When he first came to power, he sat down with eighteen of the country’s oligarchs, the business leaders who had become so politically powerful in the 1990s, and made it clear that, while he was not going to unpick the rigged privatisation deals which had made so many of them so fantastically rich, he would not accept any more interference in politics. As one aide to a senior banker later told me, ‘Everyone understood what was being offered: be quiet, be loyal, do what the Kremlin wants, or Putin’s guys would screw you good.’ Two of the most politically active and least willing to toe the new line, Boris Berezovsky and Vladimir Gusinsky, whether they jumped or were pushed, soon ended up in exile in London. A third, Mikhail Khodorkovsky, seemed not to get the memo, and continued funding liberal and anti-government causes. So, Putin’s guys screwed him good. In 2003, even though he was the richest man in Russia, he was arrested and charged with tax fraud. He was unlikely to have been completely clean – no one who made their money in 1990s Russia was – but he did nothing in business that his peers didn’t. However, his behaviour in the sphere of politics was another matter: he openly criticised government policy, most daringly complaining to Putin about governmental corruption at a televised meeting in the Kremlin. This made him an inconvenience, an embarrassment, an enemy, and a suitable example. His oil company, Yukos, was broken up and he was sentenced to nine years in prison in 2005, eventually being pardoned in 2013.

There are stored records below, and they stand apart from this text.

Trigonal AuPd2InSn2 from first principles

The starting structure is that of Pd3AuSn2 (P-3m1), with 1/3 of the Pd replaced by In in one ordered arrangement.

How was it computed?
Structure relaxed by PBEsol in a DFT program. Relaxed separately: the machine-learned potential PET-MAD-S 1.6.

Computing times, on virtual CPUs of a shared Intel Xeon (Granite Rapids) server
Method | k-points | One run
PBEsol | 10×10×6 | 64 s on 1 CPU
r2SCAN | 10×10×6 | 84 s on 1 CPU
PET-MAD-S 1.6 | n/a | under 1 s on 1 CPU
One run is the wall time to compute the 6-atom cell from scratch, at fixed geometry with those k-points, plus any analysis of its bands, orbitals and charges, which differs between methods.

PBEsol: This metal's shear constants change too much with the k-mesh or smearing to give. The plasma energy is the unscreened one, from the bands' slopes on the Fermi surface, which was sampled on a fine grid of its own, and not on the k-mesh. It is not the plasmon's energy, which is shifted by transitions between bands. Among metals that have been measured, Drude fits to optical data mostly come within 10% of such values for simple and noble metals. They are up to about 40% lower for transition metals and their compounds, and lower still for strongly correlated ones. The mean over directions is a root mean square. Spin-orbit coupling can matter with Au: in tests on metals with 5d elements, it lowered the plasma energy by 5% typically and 17% at most. The product ρλ of resistivity and mean free path follows from the Fermi surface alone, which was sampled on a fine grid of its own, and not on the k-mesh. It assumes one mean free path λ for all electrons, and gives neither ρ nor λ by itself. The smaller it is, the less resistivity a thin film's or wire's surfaces add. As a guide to real films it is rough: among metals that have been measured, fits to resistivity against thickness match it for some, and are larger for most, at times tenfold. The mean over directions is a harmonic one. Spin-orbit coupling can matter with Au: in tests on W and Pt, it raised ρλ by 10 to 25%.

Where are the atoms?
The crystal is trigonal, P-3m1 (No. 164), with a = 4.584 Å, c = 6.387 Å. Its sites are Pd 2d (2/3, 1/3, 0.122); In 1a (0, 0, 0); Sn 2d (1/3, 2/3, 0.314); Au 1b (0, 0, 1/2).

What does the calculation predict?
Property | PBEsol | PET-MAD-S 1.6
Formation energy (eV/atom) | −0.298 | −0.261
Volume per atom (Å³) | 19.37 | 20.01
Drude plasma energy (mean over directions), in eV | 6.74 | n/a
Resistivity times mean free path, ρλ (mean over directions), in 10⁻¹⁶ Ω m² | 10.3 | n/a

It has no band gap in PBEsol.

What is known of its stability?
At 0 K, PBEsol finds an imaginary vibration in a supercell of 108 atoms, which may only come from too few k-points.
Crystal record: Ca2Y4HfTiP8 (C2/m)

This crystal was modelled from CaY2HfP4 (P2/m) by replacing 50% of the Hf by Ti in an ordered pattern.

How was it computed?
Structure relaxed by r2SCAN in the program VASP. Also run on that structure: the hybrid HSE06 (VASP). Relaxed separately: PBEsol (VASP).

Computing times, on virtual CPUs of a shared Intel Xeon server
Method | k-points | One run
r2SCAN (VASP) | 5×5×5 | not given
r2SCAN (GPAW) | 5×5×5 | 16 min on 8 CPUs
PBEsol (VASP) | 5×5×5 | not given
LAK (VASP) | 5×5×5 | not given
HSE06 (VASP) | 6×6×6 | not given
One run is the wall time to compute the 16-atom cell from scratch, at fixed geometry with those k-points, plus any analysis of its bands, orbitals and charges, which differs between methods. HSE06 (VASP) takes its exact exchange from every second k-point along each axis.

The formation energy's elemental references include orthorhombic P. HSE06 tends to make a metal's bands too wide and its moments too large, so a GGA is often nearer to measurement. The density of states is a broadened average over interpolated bands, and can be 20% or more from the value at the Fermi level itself.

Where are the atoms?
The crystal is monoclinic (C2/m). Its primitive cell in extended XYZ format, in Å:
16
Lattice="-6.7445 3.9197 0 6.7445 3.9197 0 2.231 3.9197 -6.4781" pbc="T T T"
P 2.173 3.941 -1.744
P 2.173 7.818 -1.744
P 0.058 7.818 -4.734
P 0.058 3.941 -4.734
P 3.253 5.88 -4.743
P -3.45 5.88 -4.772
P 5.681 5.88 -1.707
P -1.022 5.88 -1.735
Ca 0 0 0
Ca 0 3.92 0
Y 3.372 1.96 0
Y -3.372 1.96 0
Y 4.488 3.92 -3.239
Y -2.257 3.92 -3.239
Ti 1.115 5.88 -3.239
Hf 1.115 1.96 -3.239

What is known of its stability?
At 0 K, the machine-learned potential PET-OMAD-S finds no imaginary vibration at the zone centre.

What does the calculation predict?
Formation energy (eV/atom): r2SCAN gives −1.533, PBEsol gives −1.371
Volume per atom (Å³): r2SCAN gives 21.41, PBEsol gives 20.56
Density of states within 0.4 eV of E_F (states/eV per atom): r2SCAN gives 0.16, HSE06 gives 0.11, PBEsol gives 0.20

It has no band gap in r2SCAN, and the states at the Fermi level are mainly P p and Ti d. It has none in HSE06 either. GAM in the program VASP disagrees on the formation energy, giving −0.758 eV/atom.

However, Khodorkovsky was never one of Putin’s guys. Those who are enjoy rather different fates. There are some who were never part of his inner clique of friends and confidants but who nonetheless kept their noses clean and did Putin’s bidding – for example, Anatoly Serdyukov, a former tax chief who was made minister of defence in 2007. He was hated by the generals, who called him the ‘furniture salesman’ because he had once run a furniture company. Above all, they despised him because he presided over a long-overdue programme of military reform that saw many of them sacked or nudged into early retirement. However, it didn’t matter what the top brass thought, because it was what Putin wanted of him. And nor did it matter that he was also accused of using his position to enrich himself and his friends, conspiring with Yevgeniya Vasilyeva, whom he had appointed to head the economic arm of the ministry, to sell off military property at bargain prices, in return for bribes. Nor even that he was said to have arranged for army engineers to build a road to a holiday resort owned by his brother-in-law. That’s just how today’s Russian officials operate.

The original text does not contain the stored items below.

Zn2PF (P-6m2)

This crystal was modelled from Zn2PCl (P3m1; itself made from CdS by substitution) by replacing Cl by F.

Structure relaxed by r2SCAN+D3(BJ) in the program VASP. Relaxed separately: PBE+D3(BJ) (VASP).

Computing times, on virtual CPUs of a shared server
Method | k-points | One run
r2SCAN+D3(BJ) (VASP) | 11×11×6 | not given
r2SCAN+D3(BJ) (GPAW) | 11×11×6 | 2.6 min on 6 CPUs
PBE+D3(BJ) (VASP) | 11×11×6 | not given
One run is the wall time to compute the 4-atom cell from scratch, at fixed geometry with those k-points, plus any analysis of its bands, orbitals and charges, which differs between methods.

The cell's proportions changed by 42% as it relaxed. A machine-learned potential finds that this structure, once disturbed, distorts and gains at least 14 meV per atom. The density of states is a broadened average over interpolated bands, and can be 20% or more from the value at the Fermi level itself. The orbitals' densities at the program's own Fermi level add up to more than the r2SCAN+D3(BJ) density of states. Two such values in three are over 10% too low, and some by half. The formation energy's elemental references include orthorhombic P.

The crystal is hexagonal (P-6m2). Its primitive cell in JSON:
{"lattice_angstrom": [[-2.0176, 3.4946, 0.0], [-2.0176, -3.4946, 0.0], [0.0, 0.0, 4.6566]], "species": ["P", "F", "Zn", "Zn"], "fractional": [[0.0, 0.0, 0.9385], [0.6667, 0.3333, 0.4385], [0.0, 0.0, 0.4385], [0.6667, 0.3333, 0.9385]]}

Property | Method and value
Formation energy (eV/atom) | r2SCAN+D3(BJ) gives −0.997, PBE+D3(BJ) gives −0.830
Volume per atom (Å³) | r2SCAN+D3(BJ) gives 16.42, PBE+D3(BJ) gives 16.73
Density of states at E_F (states/eV per atom) | r2SCAN+D3(BJ) gives 0.04, PBE+D3(BJ) gives 0.09

It has no band gap in r2SCAN+D3(BJ), and the states at the Fermi level are mainly P p and Zn s.

At 0 K, local-orbital LDA in the program SIESTA finds it unstable, with imaginary vibration at the zone centre (down to 60i cm⁻¹).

LiBiHfZrO6 (I-4)

This crystal was built from NaLaTi2O6 (I-42m; itself made from SrTiO3 by substitution) by replacing Ti by Hf, then replacing 50% of the Hf by Zr in an ordered pattern, then replacing Na by Li, then replacing La by Bi.

Method
The geometry is from PBE (VASP, 520 eV cutoff) under symmetry constraints. Single-point runs followed with the hybrid HSE06@PBE (GPAW). Values from the machine-learned potential SevenNet-l3i5 follow a separate relaxation.

Computing times, on virtual CPUs of a shared server
Method | k-points | One run
PBE (VASP) | 7×7×7 | not given
r2SCAN (VASP) | 7×7×7 | not given
HSE06@PBE (GPAW) | 4×4×4 | 6 min on 4 CPUs
SevenNet-l3i5 | n/a | under 1 s on 1 CPU
One run is the wall time to compute the 10-atom cell from scratch, at fixed geometry with those k-points, plus any analysis of its bands, orbitals and charges, which differs between methods.

A machine-learned potential finds that this structure, once disturbed, distorts and gains at least 101 meV per atom. Spin-orbit coupling is left out of the properties listed below, though the crystal holds Bi.

Structure
The crystal is tetragonal (I-4). Its primitive cell in extended XYZ format, in Å:
10
Lattice="0.1697 -5.766 0 5.7685 0.0024 0 -2.9691 2.8818 4.0193" pbc="T T T"
O 1.415 -1.358 2.601
O 2.55 -0.498 0.011
O -2.396 0.348 4.008
O 4.369 -4.256 1.419
O 4.363 -1.434 2.01
O 1.406 1.436 2.01
Li 0 0 0
Zr 0.085 -2.883 2.01
Hf 2.884 0.001 2.01
Bi 2.969 -2.882 0

Properties
Property | Method and value
Band gap (eV) | PBE gives 2.26, HSE06@PBE gives 3.50
Formation energy (eV/atom) | PBE gives −2.578, SevenNet-l3i5 gives −2.538
Volume per atom (Å³) | PBE gives 13.37, SevenNet-l3i5 gives 13.50
Harmonic-mean electron mass (m_e) | PBE gives 0.486

In PBE the gap is nearly direct; the valence edge is mainly O p; the conduction edge is mainly Bi p.

Stability
At 0 K, SevenNet-l3i5 finds it unstable, with imaginary vibration at the zone centre (down to 262i cm⁻¹).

Computed properties of Mo3B4 (Immm)

This crystal was modelled from Nb3B4 (Immm) by replacing Nb by Mo.

How was it computed?
We optimised the atoms and lattice with plane-wave r2SCAN in our DFT code, keeping the symmetry. We then ran RPA@r2SCAN (VASP) on the result. For comparison we relaxed it with the hybrid HSE06 (our DFT code) and PBEsol (our DFT code).

Computing times, on virtual CPUs of a shared AMD EPYC server
Method | k-points | One run
r2SCAN (our DFT code) | 11×11×11 | 61 s on 1 CPU
r2SCAN (VASP) | 11×11×11 | not given
PBEsol (our DFT code) | 11×11×11 | 32 s on 1 CPU
r2SCAN+D3(BJ)-ATM (our DFT code) | 11×11×11 | 31 s on 1 CPU
r2SCAN-L (VASP) | 11×11×11 | not given
HSE06 (our DFT code) | 9×9×9 | 41 s on 4 CPUs
RPA@r2SCAN (VASP) | n/a | not given
PBEsol+DMFT (w2dynamics) | 12×12×12 | not given
One run is the wall time to compute the 7-atom cell from scratch, at fixed geometry with those k-points, plus any analysis of its bands, orbitals and charges, which differs between methods. The RPA's time for a cell covers about twenty starts of its program, on the primitive cell and several k-meshes, which count as one run. DMFT's k-points and times are for primitive cells, which can have fewer atoms, and one run covers its bands and all the iterations of its loop.

The RPA's numerical error is about 5 meV per atom in a crystal with a clear gap and 15 in one without, or at times three times that, so it doesn't resolve smaller differences. HSE06 tends to make a metal's bands too wide and its moments too large, so a GGA is often nearer to measurement. The density of states is a broadened average over interpolated bands, and can be 20% or more from the value at the Fermi level itself.

What does the calculation predict?
Property | Method and value
Formation energy (eV/atom) | r2SCAN gives −0.434, HSE06 gives −0.449, PBEsol gives −0.489, RPA@r2SCAN gives −0.419
Volume per atom (Å³) | r2SCAN gives 9.60, HSE06 gives 9.47, PBEsol gives 9.49
Bulk modulus (GPa) | HSE06 gives 337, PBEsol gives 326
Density of states at E_F (states/eV per atom) | r2SCAN gives 0.41, HSE06 gives 0.35, PBEsol gives 0.43
Shear modulus (GPa) | HSE06 gives 206, PBEsol gives 193
Debye temperature from elasticity (K) | HSE06 gives 778, PBEsol gives 754

It has no band gap in r2SCAN, and the states at the Fermi level are mainly Mo d. It has none in HSE06 either. Dynamical mean-field theory (PBEsol+DMFT in w2dynamics; U = 3.2 eV and J = 0.53 eV on Mo d) describes the paramagnet at 600 K. Such results depend on U and J. The paramagnet is a Fermi liquid. It has a mass enhancement of 1.1 and no large unscreened d moment.

What is known of its stability?
At 0 K, r2SCAN finds no imaginary vibration at the zone centre.

Where are the atoms?
The crystal is orthorhombic (Immm). Its primitive cell in fractional coordinates:
a, b, c = 3.072, 3.149, 7.29 Å; α, β, γ = 102.47°, 102.16°, 90°
B 0.5648 0.5648 0.1296
B 0.4352 0.4352 0.8704
B 0.1355 0.6355 0.2709
B 0.8645 0.3645 0.7291
Mo 0 0 0
Mo 0.3168 0.8168 0.6336
Mo 0.6832 0.1832 0.3664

What did matter was the fact that Vasilyeva had also become Serdyukov’s mistress. His father-in-law was former prime minister Viktor Zubkov, one of Putin’s inner circle, another colleague from the St Petersburg days, and someone he had relied on to intimidate his enemies through financial investigations. When an incensed Zubkov reached out to Putin, Serdyukov’s fate was sealed, and Vasilyeva was convicted and sent to a penal colony for five years. Serdyukov had to go, because crony trumps servant, but as tends to be the case with those Putin regards as having been loyal, he didn’t do badly in the end. Serdyukov was sacked, but his conviction was for a lesser change of negligence, and his sentence was commuted by presidential pardon. After a necessary period in the wilderness, he was appointed to a comfortable sinecure as industrial director of the Rostec state arms corporation.